Implication of dissolved nitrogen dynamics of urban rivers using multivariate regression and structural equation modeling

The river's functional balance varies according to flow regimes and nutrient distribution. Watercourses can receive water from different point and nonpoint sources, which discharge high nitrogen load in rivers generated from domestic and industrial effluents and agricultural runoff. The excessive concentration of nitrogen load affects the riverine ecosystem by attenuating dissolved oxygen balance and disturbing the water quality.
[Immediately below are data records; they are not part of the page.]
Experimentally, TiO2 (C2/m) has a density of 3.73 g/cm³ (TiO2(B), monoclinic). Experimentally, TiO2 (anatase, I41/amd) has a smallest direct gap of 3.98 eV (experiment quoted from earlier work). Within r2SCANh, TiO2(B) in C2/m is found to have a theoretical least direct gap of 4.32 eV, a density of 3.75 g/cm³ and an energy above competing phases of -153 meV/atom.
Ba3MoN3 in #176 was studied in DFT-HSE06 (remark: without scattering by electrons; metallic, and in good metals electrons carry most of the heat; the lattice part leaves out scattering by electrons, so may be too high), where its lattice thermal conductivity along a at 300 K by the Boltzmann equation in HSE06 equals 1.46 W/(m K), its lattice thermal conductivity along b at 300 K by the Boltzmann equation in HSE06 equals 1.46 W/(m K), its lattice thermal conductivity along c at 300 K by the Boltzmann equation in HSE06 equals 3.29 W/(m K), its mean lattice thermal conductivity with one isotope of each element at 300 K by the Boltzmann equation in HSE06 equals 2.08 W/(m K) and its lattice thermal conductivity in its best direction at 300 K by the Boltzmann equation in HSE06 equals 3.29 W/(m K).
LaNi2GeSb in #129 was studied in r2SCAN+rVV10, where its density equals 8.09 g/cm³, its energy above competing phases equals 112 meV/atom, its cohesive energy equals 4.85 eV/atom and its states at Fermi level equals 0.68 per eV per atom.
ordered Mg0.8Hg0.2S(010) surface in #36 was studied in DFT-r2SCAN, where its surface energy equals 0.53 J/m2.
As measured, CsErCdTe3 (Cmcm) has a volume of 36.59 Å³/atom (293 K, diffraction). CsErCdTe3 in #63 was studied in r2SCAN+rVV10, where its volume equals 36.6 Å³/atom.
SmAlH6 in R-3m was studied in derived from HSE06+D3, and from the Bethe-Salpeter equation (on r2SCAN's bands, from G0W0's gap), with any spin-orbit correction, where its photon energy of the first bright exciton, with its try's spin-orbit shift equals 4.37 eV.
Within r2SCAN+rVV10, La3CoZn in C2/m is found to have a bulk modulus of 42 GPa.
Mn5Fe5Ga2 in #12 was studied in DFT-r2SCAN, where its largest atomic moment equals 3.80 μB, its magnetisation equals 1.66 T, its size of the spin polarisation at Fermi level equals 42 % and its lead of parallel spins over the best other order equals -32 meV per magnetic atom.
TaMo in #65 was studied in DFT-r2SCAN, where its density equals 13.77 g/cm³, its energy above competing phases equals 94 meV/atom, its cohesive energy equals 6.90 eV/atom and its states at Fermi level equals 0.70 per eV per atom.
Within DFT-r2SCAN, Ta2Pd3Se8 in #55 is found to have a bulk modulus of 25 GPa.
Na5WO4N(110) surface in #36 was studied in r2SCAN+rVV10, where its surface energy equals 0.82 J/m2.
V7(PO4)6 in P-1 was studied in DFT-r2SCAN, where its shear modulus equals 59 GPa and its Young's modulus equals 151 GPa.
Within r2SCAN+rVV10, Ag2MoO4 in Fd-3m is found to have a bulk modulus of 92 GPa.
α2-trititanium aluminide was studied in DFT-r2SCAN, where its ratio of the second-greatest to the greatest of the three principal plasma energies equals 0.54, its share of sunlight that a flat surface absorbs equals 41 %, its transmittance of daylight through a film 10 nm thick equals 19 %, its plasmonic quality −ε1/ε2 at 633 nm equals 0.00, its reflectance at 633 nm equals 55 % and its contrast of the reflectance between polarisations at 633 nm equals 1 points.
Within Meep, on r2SCAN+rVV10 with the gap of HSE06, Ag25Bi3O18 in P-3 is found to have a wire-grid extinction ratio at 248 nm of 36.0 dB and a wire-grid transmittance at 248 nm of 44 %.
Lu(SeO3)F in P-1 was studied in Meep, on r2SCAN with the gap of HSE06, where its wire-grid extinction ratio at 193 nm equals 9.7 dB and its wire-grid transmittance at 193 nm equals 56 %.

A study has been conducted to determine the nitrogen dynamics and their impact on the water quality of the Delhi stretch of Yamuna River, India, which is highly influenced by anthropogenic activities. Multivariate linear regression (MLR) was performed to gain insight into nitrogen dynamics, and structural equation modeling was applied to determine the direct (primary) and indirect (secondary) relation between the water quality parameters and the subsequent impact on water quality. Dissolved inorganic nitrogen (DIN) was measured using ammonia, nitrate, and nitrite, and total Kjeldahl nitrogen was estimated to reflect the dissolved organic nitrogen (DON). The variation in dissolved nitrogen (organic and inorganic) signifies high negative flux on the river's organic content, causing further degradation of river water quality. MLR predicted a high correlation between predicted and observed DIN at the Income Tax Office (ITO) (92.5%) and Nizamuddin (94.37%) and DON at ITO (93.49%) and Nizamuddin (95.28%). The high concentration during the lean period deteriorates the water quality tremendously and suggests that the variation in dissolved nitrogen content should be monitored carefully to maintain the river's water quality dominated by the organic load. The settlement of industrial areas at riverbanks and the discharge of untreated effluents into rivers affect nitrogen concentrations. The dynamics of dissolved organic and inorganic nitrogen were determined using multivariate regression and structural equation modeling to identify the impact of entrapment. Organic matter fixes nitrogen in different forms, depending on the decomposition stage, thus altering water quality.